The Seychelles capital of Victoria, usually quiet and dormant at night, was bustling with the melodious sounds of guitars, drums, violins, banjo, brass instruments and others at the weekend as 33 Seychellois bands took the stage at the first ever band festival.
The event held at the mini-stadium, which started at 6pm local time on Saturday evening right through 6am on Sunday, was the brainchild of popular Seychellois singer and comedian Joseph Sinon, who teamed up with other local artists and musicians.
This was an opportunity for bands that have regrouped after being dormant for some years, those who normally play in hotels, those who are frequently on the music scene backing up artists as well as up and coming ones, to wow the public.
Back in the 1970’s until the early 1990s, bands used to be a popular feature in every function including weddings as well as in open air performances in the districts. Today they have been largely replaced by disc jockeys (DJs).
Saturday’s event was hence aimed at reviving live musical performances in the island nation, with its population of around 93,000 people.
“I am in my forties and I grew up enjoying band performances. Bands have a greater impact on the audience and can offer interaction,” a lady in her forties and fan of the local veteran hit band Waves, told SNA on Saturday.
According to a member of the organizing committee, singer and musician, Alain Bacco, much more than the 33 groups that could be accommodated on Saturday, had actually shown an interest to take part in the show.
“There are a lot of bands in Seychelles but we sometimes don’t hear about them because some perform on a part time basis. Some used to perform in hotels but with the decline in hotel requests for entertainment their source of income have been reduced,” Bacco told SNA in an interview.
The group’s manager, Keven Valentin, explained to SNA that they are currently performing on a full time basis in hotels and was happy to have been given the opportunity to play in a local musical show.
“For fourteen years we have been playing at the St Anne Resort and Spa but it is not enough, now that hotels are reluctant to hire bands. The band festival is a great initiative, it has brought different bands together and this shows that bands have the thirst for such performances,” said Valentin.
“I hope that the festival will bring about what we call ‘bal’ in the native Creole language [live music performance] and that more hotels will reconsider allowing bands to provide entertainment allowing tourists to appreciate our music.”
The organizing committee of the band festival is also aiming for the same effect as it teams up with the culture ministry and National Arts Council to discuss various strategies including identifying different spots where artists can perform at national or community level although on a small scale.
“One of the strategies being discussed with the authorities is to be allocated an area where there can be daily performances. This would vary from traditional music [such as the rhythmic ‘Sega’ and ‘Moutya’ of African origin as well other traditional dances stemming from European origin such as the 'Kanmtole'] as well as other types of music.”

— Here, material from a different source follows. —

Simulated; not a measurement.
{"material": "Al0.83Sc0.17N with Gd on 2.08% of the cation sites, stress-free", "series": ["Wurtzites with 1 Gd on cation sites, in a cell of 48 formula units, stress-free: the host changes", "Al0.83Sc0.17N with 1 X on cation sites, in a cell of 48 formula units, stress-free: the element X changes", "Al0.83Sc0.17N with n Gd on cation sites, in a cell of 48 formula units, stress-free: the number n changes"], "method": "Plane-wave PAW DFT in our DFT code, with static nuclei, in a neutral periodic cell of 48 formula units, Al39Sc8GdN48. Structures were searched with the learned potential PET-MAD, which also proposed the steps, and relaxed on r²SCAN+rVV10's forces at the k-point (¼, ¼, ¼). Values in r²SCAN, PBEsol and LDA are each relaxed again in that functional, on its own lattice, and HSE06's are single points on the r²SCAN+rVV10 structures. Energies, gaps and charges are taken on four k-points that include Γ, after a search for lower electronic states, which also tries spin in the main method, and in the others if the gap is narrow. A gap is between the last filled and the first empty level there, a defect's included. The smooth cutoff is centred at 570 eV, or 510 eV in HSE06. The cell's size and c/a are free, and it keeps its hexagonal shape. The cations are in one fixed quasi-random arrangement. The 4f shell of Gd is held in the core. Coordinations are Hoppe's effective ones, with their weighted bond lengths. The dopants' and vacancies' sites aren't searched again in the reversed state, so it can differ in energy. Uniform reversal is a climbing elastic band on which the columns of atoms along c are held in step. The atoms are otherwise free. A barrier is its top over the starting state. That top wasn't tested for a second unstable direction, so a lower way may lie beside it. The polarisation is half the charge that a reversal moves along c, by Berry phases. Those phases, and the images' and the reversed state's energies, are at (¼, ¼, ¼). The steepest slope is the field along c at which the band's own path would run downhill throughout. Nothing is relaxed in a field, so it only estimates the intrinsic coercive field. Real films switch by nuclei and moving walls, at lower fields. The free path holds no atoms, and its barrier depends on the cell's size. It was searched with PET-MAD, on which its way between the saddles rests. The other methods have only the saddle that is highest in the main one.", "known_errors": ["The checks against measurements give mean differences, for r²SCAN+rVV10 unless another method is named. Our marks were set beforehand. A value's is in brackets, and changes between compositions or stresses have to be within 50% of their size, with 80% going the right way.", "The polarisation, against the remanent one of AlScN, AlBN, AlYN, AlGdN, GaScN and ZnMgO films: 7% off on 15 values (mark 10%); the changes are 37% off; 6 of 6 go the right way. This met our marks.", "The steepest slope of a uniform reversal's energy against its polarisation, in stress-free cells, against alloy films' coercive fields: 4.0 times as large on 9 values (mark 50%). This missed our marks. In clamped AlScN it's 6 times. Films switch by nuclei and moving walls.", "That slope's relative changes, against those of coercive fields: the changes are 39% off; 12 of 14 go the right way. This met our marks.", "Barriers have no measured values. Other dopants weren't checked, nor the effects of vacancies.", "VASP's r²SCAN+rVV10 differs by 1% on 6 barriers (of 228 meV per formula unit on average).", "In undoped crystals, on 24 barriers (of 409 meV per formula unit on average), the differences from the RPA are 3% for r²SCAN+rVV10, 4% for r²SCAN, 8% for PBEsol, 4% for LDA and 2% for HSE06.", "In 48 random cases, a repeat from another seed changed the uniform barriers by 0.2% on average, and 14 meV per formula unit at most. The free path is searched twice, the second time harder, and the lower sound one is kept. In those repeats, which had one search each and their own starting states, its barriers differed by 5.7% on average, and 15 meV per formula unit at most, so a lower path may remain.", "Our DFT code warns that the Berry phases' mesh is coarse, but 2×2×4 k-points changed 7 polarisations by 0.2% at most.", "Another quasi-random arrangement of the dopants changed 12 uniform barriers by 4% on average, and 19 meV per formula unit at most."], "starting_state": {"r²SCAN+rVV10": {"a_A": 3.192, "c_A": 5.027, "c_over_a": 1.575, "mean_u": 0.3865, "least_and_most_buckling_of_a_column_A": [0.36, 0.65], "volume_per_cation_site_A3": 22.18, "by_element": {"Al": {"coordination": 4.0, "bond_A": 1.902, "bader_charge_e": 2.5}, "Gd": {"coordination": 4.0, "bond_A": 2.196, "bader_charge_e": 1.84}, "Sc": {"coordination": 4.0, "bond_A": 2.063, "bader_charge_e": 1.88}, "N": {"coordination": 3.8, "bond_A": 1.921, "bader_charge_e": -2.38}}}, "gap_eV": {"r²SCAN+rVV10": 4.18, "HSE06": 5.03}}, "uniform_reversal": {"by the layered hexagonal structure": {"motion": "Each buckled layer flattens, and buckles the other way.", "barrier_meV_per_formula_unit": {"r²SCAN+rVV10": 157.1, "r²SCAN": 166.5, "PBEsol": 121.2, "LDA": 117.1, "HSE06": 154.0}, "polarisation_uC_per_cm2": {"r²SCAN+rVV10": 122.8, "r²SCAN": 122.8, "PBEsol": 121.6, "LDA": 123.1}, "steepest_slope_as_a_field_there_and_back_MV_per_cm": {"r²SCAN+rVV10": [21.3, 21.5], "r²SCAN": [22.3, 22.6], "PBEsol": [17.2, 17.5], "LDA": [17.2, 17.4]}, "reversed_state's_energy_meV_per_formula_unit": {"r²SCAN+rVV10": 1.7, "r²SCAN": 1.6, "PBEsol": 1.3, "LDA": 1.4}, "r²SCAN+rVV10": {"anions'_mean_travel_against_the_cations_A": 1.142, "effective_charge_of_an_anion_over_that_travel_e": -2.98, "images": {"charge_switched_uC_per_cm2": [0.0, 7.9, 19.5, 36.7, 60.9, 93.1, 126.2, 154.0, 185.8, 209.7, 226.5, 237.9, 245.7], "energy_meV_per_formula_unit": [0.0, 10.9, 43.1, 91.3, 137.5, 155.8, 152.9, 156.8, 138.4, 92.5, 44.6, 12.6, 1.7], "largest_force_left_eV_per_A": 0.07}}, "top": {"r²SCAN+rVV10": {"a_A": 3.356, "c_A": 4.325, "c_over_a": 1.289, "mean_u": 0.5267, "least_and_most_buckling_of_a_column_A": [-0.13, -0.08], "volume_per_cation_site_A3": 21.09, "by_element": {"Al": {"coordination": 4.3, "bond_A": 1.947, "bader_charge_e": 2.51}, "Gd": {"coordination": 4.7, "bond_A": 2.205, "bader_charge_e": 1.84}, "Sc": {"coordination": 4.7, "bond_A": 2.09, "bader_charge_e": 1.88}, "N": {"coordination": 4.3, "bond_A": 1.968, "bader_charge_e": -2.39}}}, "gap_eV": {"r²SCAN+rVV10": 2.62, "HSE06": 3.49}}}}, "lowest_free_path_found": {"search": "PET-MAD relaxed 10 paths, towards 1 reversed state. The one that was kept, by its r²SCAN+rVV10 top, began as the route by the layered hexagonal structure, taken by single columns. It has 20 high summits in PET-MAD, of which r²SCAN+rVV10 refined 2.", "barrier_meV_per_formula_unit": {"r²SCAN+rVV10": 76.6, "r²SCAN": 73.7, "PBEsol": 73.4, "LDA": 76.2, "HSE06": 73.1}, "r²SCAN+rVV10": {"barrier_eV_per_cell": 3.68, "barrier_over_the_lowest_uniform_one": 0.49, "columns_at_the_top": {"under a fifth of the way": 10, "on their way": 1, "over four fifths of the way": 13}}, "top": {"r²SCAN+rVV10": {"a_A": 3.205, "c_A": 5.066, "c_over_a": 1.581, "mean_u": 0.513, "least_and_most_buckling_of_a_column_A": [-0.67, 0.64], "volume_per_cation_site_A3": 22.53, "by_element": {"Al": {"coordination": 3.9, "bond_A": 1.897, "bader_charge_e": 2.5}, "Gd": {"coordination": 4.0, "bond_A": 2.191, "bader_charge_e": 1.86}, "Sc": {"coordination": 4.0, "bond_A": 2.066, "bader_charge_e": 1.88}, "N": {"coordination": 3.8, "bond_A": 1.917, "bader_charge_e": -2.38}}}, "gap_eV": {"r²SCAN+rVV10": 3.56, "HSE06": 4.35}}}, "changes": {"from": "AlN with Sc on 16.7% of the cation sites, stress-free", "the barrier to uniform reversal by the layered hexagonal structure, in meV per formula unit": {"r²SCAN+rVV10": 7.7, "r²SCAN": 7.8, "PBEsol": 5.2, "LDA": 5.4, "HSE06": 7.1, "methods_agree_on_the_sign": "yes"}, "the barrier on the lowest free path found, in meV per formula unit": {"r²SCAN+rVV10": -0.2, "r²SCAN": -0.3, "PBEsol": -0.4, "LDA": -0.2, "HSE06": -0.6, "methods_agree_on_the_sign": "too close to tell"}, "the polarisation that reverses by the layered hexagonal structure, in μC/cm²": {"r²SCAN+rVV10": -0.6, "r²SCAN": -0.7, "PBEsol": -0.7, "LDA": -0.7, "methods_agree_on_the_sign": "yes"}}, "r²SCAN+rVV10_structure_at_the_top_by_the_layered_hexagonal_structure": {"cell_A": [[10.068, 0.0, 0.0], [0.0, 11.626, 0.0], [0.0, 0.0, 8.649]], "fractional_positions": {"Al": "0.0005 0.0014 0.9645; 0.1643 0.2452 0.9636; 0.9997 0.1642 0.2137; 0.1673 0.4035 0.2090; 0.9973 0.0024 0.4650; 0.1629 0.2460 0.4658; 0.9995 0.1655 0.7160; 0.1616 0.4073 0.7194; 0.0003 0.4944 0.9520; 0.1660 0.7572 0.9543; 0.1673 0.9277 0.2102; 0.9991 0.4926 0.4772; 0.1645 0.7581 0.4745; 0.9986 0.6663 0.7134; 0.1606 0.9234 0.7185; 0.3313 0.0015 0.9601; 0.5010 0.2476 0.9680; 0.3333 0.1682 0.2095; 0.4984 0.4101 0.2096; 0.5022 0.2478 0.4619; 0.3327 0.1673 0.7199; 0.3289 0.4946 0.9632; 0.5013 0.7534 0.9589; 0.4981 0.9238 0.2132; 0.5041 0.7552 0.4702; 0.5044 0.9205 0.7160; 0.8341 0.2496 0.9569; 0.6670 0.1665 0.2185; 0.6700 0.0010 0.4634; 0.8338 0.2455 0.4726; 0.6671 0.1645 0.7114; 0.8334 0.4159 0.7127; 0.6692 0.5012 0.9656; 0.8340 0.7525 0.9506; 0.8355 0.9241 0.2188; 0.6679 0.4986 0.4641; 0.8318 0.7556 0.4787; 0.6708 0.6688 0.7129; 0.8359 0.9212 0.7113", "Gd": "0.0015 0.6665 0.2163", "Sc": "0.3331 0.0026 0.4708; 0.5056 0.4112 0.7226; 0.3349 0.6694 0.2149; 0.3288 0.4917 0.4656; 0.3327 0.6694 0.7174; 0.6694 0.0014 0.9692; 0.8330 0.4063 0.2183; 0.6644 0.6721 0.2182", "N": "0.0014 0.0031 0.2263; 0.1662 0.2421 0.2245; 0.0001 0.1647 0.4813; 0.1540 0.4043 0.4854; 0.9973 0.0036 0.7314; 0.1645 0.2435 0.7327; 0.9969 0.1666 0.9763; 0.1629 0.4108 0.9721; 0.0119 0.4796 0.2354; 0.1766 0.7723 0.2317; 0.0010 0.6642 0.4935; 0.1537 0.9186 0.4839; 0.9997 0.4958 0.7234; 0.1559 0.7606 0.7271; 0.9992 0.6643 0.9554; 0.1658 0.9217 0.9734; 0.3336 0.0061 0.2225; 0.4998 0.2459 0.2247; 0.3332 0.1800 0.4817; 0.5120 0.4092 0.4751; 0.3327 0.0006 0.7318; 0.5018 0.2352 0.7333; 0.3330 0.1674 0.9758; 0.5004 0.4154 0.9798; 0.3299 0.4837 0.2201; 0.4992 0.7665 0.2307; 0.3336 0.6763 0.4779; 0.5122 0.9161 0.4824; 0.3218 0.4912 0.7335; 0.5126 0.7577 0.7283; 0.3323 0.6667 0.9731; 0.4894 0.9149 0.9758; 0.6659 0.0031 0.2312; 0.8344 0.2333 0.2353; 0.6657 0.1655 0.4777; 0.8305 0.4138 0.4848; 0.6707 0.0016 0.7241; 0.8325 0.2483 0.7228; 0.6694 0.1782 0.9808; 0.8350 0.4143 0.9697; 0.6554 0.4946 0.2258; 0.8251 0.7693 0.2409; 0.6662 0.6649 0.4847; 0.8348 0.9225 0.4803; 0.6790 0.5070 0.7329; 0.8334 0.7554 0.7181; 0.6692 0.6700 0.9697; 0.8460 0.9115 0.9788"}}, "run_times": ["one route's r²SCAN+rVV10 relaxations and elastic bands in our DFT code, with starts and steps from PET-MAD (96 atoms): 418 s on 8 vCPUs (AMD EPYC).", "a search for paths with PET-MAD, and its r²SCAN+rVV10 saddles in our DFT code (96 atoms): 1,824 s on 16 vCPUs (Intel Xeon).", "a search for paths with PET-MAD, and its r²SCAN+rVV10 saddles in our DFT code (96 atoms): 11,698 s on 8 vCPUs (Intel Xeon).", "r²SCAN+rVV10 single points in our DFT code, with a search for lower electronic states and Bader charges (96 atoms): 700 s on 8 vCPUs (AMD EPYC).", "the phases, bands and saddle relaxed again in r²SCAN, in our DFT code, with steps from PET-MAD (96 atoms): 1,004 s on 8 vCPUs (Intel Xeon).", "r²SCAN single points in our DFT code, with a search for lower electronic states (96 atoms): 268 s on 8 vCPUs (Intel Xeon).", "the phases, bands and saddle relaxed again in PBEsol, in our DFT code, with steps from PET-MAD (96 atoms): 333 s on 8 vCPUs (Intel Xeon).", "PBEsol single points in our DFT code, with a search for lower electronic states (96 atoms): 521 s on 8 vCPUs (Intel Xeon).", "the phases, bands and saddle relaxed again in LDA, in our DFT code, with steps from PET-MAD (96 atoms): 341 s on 8 vCPUs (AMD EPYC).", "LDA single points in our DFT code, with a search for lower electronic states (96 atoms): 350 s on 8 vCPUs (Intel Xeon).", "HSE06 single points in our DFT code, with a search for lower electronic states (96 atoms): 37 s on one H100.", "r²SCAN+rVV10 single points in our DFT code, with a search for lower electronic states and Berry phases (96 atoms): 398 s on 16 vCPUs (Intel Xeon).", "r²SCAN single points in our DFT code, with a search for lower electronic states and Berry phases (96 atoms): 363 s on 8 vCPUs (Intel Xeon).", "PBEsol single points in our DFT code, with a search for lower electronic states and Berry phases (96 atoms): 235 s on 8 vCPUs (AMD EPYC).", "LDA single points in our DFT code, with a search for lower electronic states and Berry phases (96 atoms): 250 s on 8 vCPUs (Intel Xeon)."]}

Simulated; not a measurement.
{"material": "Mo₂C on AlP(001)", "family": "semiconductors under one contact", "design": {"semiconductor": "AlP", "face": "(001)", "contact": "Mo2C"}, "name": "Mo₂C on AlP(001)", "semiconductor": "AlP", "semiconductor_face": "(001)", "contact": "Mo2C", "contact_structure": "ζ-Fe₂N type", "contact_space_group": "Pbcn", "spin": "none, so any magnetic order is left out", "terminating_element": null, "segregated_element": null, "method": "Periodic cells of alternating semiconductor and contact, each with two interfaces and its own orientation of the contact, which takes the strain. The learned potential PET-MAD chose each cell's endings and arrangement. Our DFT code then relaxed all but the semiconductor's middle in r²SCAN (PAW, 480 eV). A barrier joins r²SCAN's Fermi level to the bulk's HSE06 band edges through the electrostatic potential in that middle, with spin–orbit coupling in the valence edge. It and the interface energy are means of the cell's two interfaces. The interface energy is against the bulk semiconductor and the strained contact, whose strain energy is the learned potential's, at the chemical potentials given, which are in the middle of any range that is left free, and against the pure element for any added atoms. That with no reservoir has each cell at the potentials that favour it least, of those that the two crystals allow. A relaxation has settled once its forces are under 0.12 eV/Å and the next step promises under 0.03 eV, or once they are under 0.35 eV/Å and two steps have gained under 0.03 eV.", "check_against_measurements": {"summary": "The calculated electron barriers were compared with 84 published values, for cleanly laid metals and a few silicides on 16 semiconductors, and their difference between two semiconductors under one contact was 0.42 eV off (root mean square), or 0.38 eV without two partly finished cases. Diamond, SiC, GaN and ZnO were then set aside, as their barriers had been 0.6 to 1.2 eV off in separate checks of changing the contact, and on the other eleven it was 0.30 eV off, against 0.58 eV for predicting none, with barriers that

“We hope that this would lure tourists out of their hotel rooms… perhaps from there on hotels would reconsider and would want more bands to perform in their establishments… from there we shall establish standards for both the bands and hotels so that all works well for both parties.”
“We have set up a technical committee, because we are talking about a music stadium and there are technicalities involved when it comes to lighting and sound… once that side is finalized we will be going back to the planning authority… we hope that from there the project can be tendered so that construction can start,” Savy told SNA.
As for the band festival, the organisers will be judging on the outcome of Saturday’s event which was attended by nearly four thousand people to consider hosting future festivals, although this is envisaged as being highly likely.